Christy King from Gaelmedia, one of the independent companies based in the west, has any number of anecdotes which indicate this goodwill. There is the one about the actor and the pilot programme. "Ray McBride drove down from Derry after finishing on stage at 10 p.m. He arrived at four in the morning, came out and did the gig with us and drove back to Derry to be on stage that night," he says.
BUT it also faces a hostile broadcasting environment in which Sky TV is king the finger is on the zapper and viewers may soon have 500 channels to chose from, according to the Green Paper on Broadcasting. What hope is there for a small, underfunded station broadcasting in a language spoken by only a small percentage of the population on an island on the edge of Europe?
It is a scenario which has led film maker Muiris Mac Conghail to claim the station is doomed from day one. With around three hours airtime a day - and a two hour gap between the first hour (aimed at children) and the other two - he argues that it will not make much of an impact.
Against that background, it is clear TnaG is going to make a determined effort to grab as big a share of the potential audience as possible (estimates vary from 120,000 to an outside maximum of 500,000).
Its programming will have optional subtitles to make it accessible to those with little Irish; there is a big emphasis on programming with a strong visual content, and its news will be decidedly populist in tone.
It will treat major news stories differently to RTE, says Michael Lally. "The kind of barometer I have is: I think of my local pub in Galway, Murphy's pub. I watch the lads in there when the nine o' clock news comes on and I look at what interests them, and I see when they go back to their pints."
But the search for popularity carries with it the seeds of an identity crisis. Earlier rows over funding have restricted TnaG's freedom to experiment.
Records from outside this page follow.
Learned estimates of DFT results (not simulated directly):

With ML-r2SCAN, we obtain for K5HfO4(OH) (C2/m) (remark: without LO-TO splitting) a highest zone-center phonon of 3042 cm-1.
With ML-r2SCAN, we obtain for NaAl(PO4)(OH) (P-1, #2) (remark: without LO-TO splitting) a highest zone-center phonon of 3438 cm-1.
Calculations on Ag2Ti2O6 (P63mc, #186) with ML-r2SCAN (remark: without LO-TO splitting) yield a highest zone-center phonon of 715 cm-1.
With ML-r2SCAN, we obtain for BaTiRh2 (P1, #1) (remark: without LO-TO splitting) a highest zone-center phonon of 285 cm-1.
With ML-r2SCAN, we obtain for AuSbS2 (P21/c, #14) (remark: without LO-TO splitting) a highest zone-center phonon of 349 cm-1.
Calculations on BiCo2F9 (C2, #5) with ML-r²SCAN+U (remark: without LO-TO splitting) yield a highest zone-center phonon of 603 cm-1.
Calculations on CaSb2O4 (Pbcm, #57) with ML-r2SCAN (remark: without LO-TO splitting) yield a highest zone-center phonon of 742 cm-1.
With ML-r²SCAN+U, we obtain for K2SiF4 (I4/mmm, #139) (remark: without LO-TO splitting) a highest zone-center phonon of 530 cm-1.
With ML-r2SCAN, we obtain for Ca3AgHClF3 (Imm2) (remark: without LO-TO splitting) a highest zone-center phonon of 925 cm-1.
With ML-r²SCAN+rVV10, we obtain for Sc5TeO (Cmcm) (remark: without LO-TO splitting) a highest zone-center phonon of 411 cm-1.
Calculations on AgCuGd2O4 (P-6m2, #187) with ML-r2SCAN (remark: without LO-TO splitting) yield a highest zone-center phonon of 683 cm-1.
Calculations on Na2CBr (Immm) with ML-r2SCAN (remark: without LO-TO splitting) yield a highest zone-center phonon of 1460 cm-1.
With ML-r2SCAN, we obtain for Sr2GdNbO6 (I4/m) (remark: without LO-TO splitting) a highest zone-center phonon of 787 cm-1.
With ML-r²SCANh, we obtain for K3TaNb2(BO3)6 (P-1, #2) (remark: without LO-TO splitting) a highest zone-center phonon of 1443 cm-1.
Calculations on ZnMnScS4 (Imma, #74) with ML-r2SCAN (remark: without LO-TO splitting) yield a highest zone-center phonon of 371 cm-1.
Calculations on HfFeSi3 (Pnma) with ML-r2SCAN (remark: without LO-TO splitting) yield a highest zone-center phonon of 458 cm-1.
With ML-r2SCAN, we obtain for CaSc2F8 (Fmm2) (remark: without LO-TO splitting) a highest zone-center phonon of 562 cm-1.
With ML-r²SCAN+U, we obtain for Ba6Ge5O15 (C2, #5) (remark: without LO-TO splitting) a highest zone-center phonon of 824 cm-1.
Calculations on NaScIn3FeF10 (I4/mcm, #140) with ML-r2SCAN (remark: without LO-TO splitting) yield a highest zone-center phonon of 511 cm-1.
Calculations on RbNa5Hg4Te2I10 (Cmc21, #36) with ML-r²SCAN+rVV10 (remark: without LO-TO splitting) yield a highest zone-center phonon of 203 cm-1.
With ML-r2SCAN, we obtain for Bi4MgO8 (P-1, #2) (remark: without LO-TO splitting) a highest zone-center phonon of 579 cm-1.
With ML-r²SCAN+rVV10, we obtain for Re3Cu3As4 (R-3) (remark: without LO-TO splitting) a highest zone-center phonon of 295 cm-1.
Calculations on Ba3NiSnS6 (R-3c, #167) with ML-r²SCAN+rVV10 (remark: without LO-TO splitting) yield a highest zone-center phonon of 317 cm-1.
Calculations on MgZnGeO3 (P-1) with ML-r2SCAN (remark: without LO-TO splitting) yield a highest zone-center phonon of 715 cm-1.
Calculations on C8H9BrN2O (P21) with ML-r²SCANh (remark: without LO-TO splitting) yield a highest zone-center phonon of 3287 cm-1.
Calculations on K9Ce3U6SiGeS22 (Cm, #8) with ML-r²SCAN+rVV10 (remark: without LO-TO splitting) yield a highest zone-center phonon of 351 cm-1.
With ML-r2SCAN, we obtain for SrCl2·H2S (Pnma, #62) (remark: without LO-TO splitting) a highest zone-center phonon of 2837 cm-1.
Calculations on Si(BO3)F (R3, #146) with ML-r2SCAN (remark: without LO-TO splitting) yield a highest zone-center phonon of 1355 cm-1.
Calculations on sodium scandium diphosphate (NaScP2O7) (P21, #4) with ML-r2SCAN (remark: without LO-TO splitting) yield a highest zone-center phonon of 1224 cm-1.
With ML-r2SCAN, we obtain for Na6CeO5 (I4mm, #107) (remark: without LO-TO splitting) a highest zone-center phonon of 540 cm-1.
Calculations on SmTiV7I3O21 (I-4m2, #119) with ML-r2SCAN (remark: without LO-TO splitting) yield a highest zone-center phonon of 984 cm-1.
Calculations on Cu2TiO3 (Cmc21, #36) with ML-r2SCAN (remark: without LO-TO splitting) yield a highest zone-center phonon of 793 cm-1.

It is now hyper conscious of the need to show it is not wasting money. Some Gaeltacht producers argue that the commissioning editors have become cautious and conservative as a result.
In its anxiety to avoid commissioning any "clangers", which could be seized on with glee by the station's opponents, TnaG may forget to ask itself some fundamental questions. What yardstick will it use to judge success or failure? Who is it for?
Some of the most important work TnaG is doing is also the most open to attack from critics. It is nurturing young companies set up by people who do not yet have much experience, hoping, that their somewhat uneven output will be masked by a successful soap and one or two prestige offerings.
TnaG may be forced to play the numbers game, but the parents in Carraroe or Palmerstown who are trying to raise their kids through Irish will care little if the TAM ratings reach 400,000.
Their primary concern will be that it should broadcast enough cartoons and play school programmes to make the telly an ally and not an enemy of their cause. Anything else is a bonus and lies in the realm of language rights and pluralism.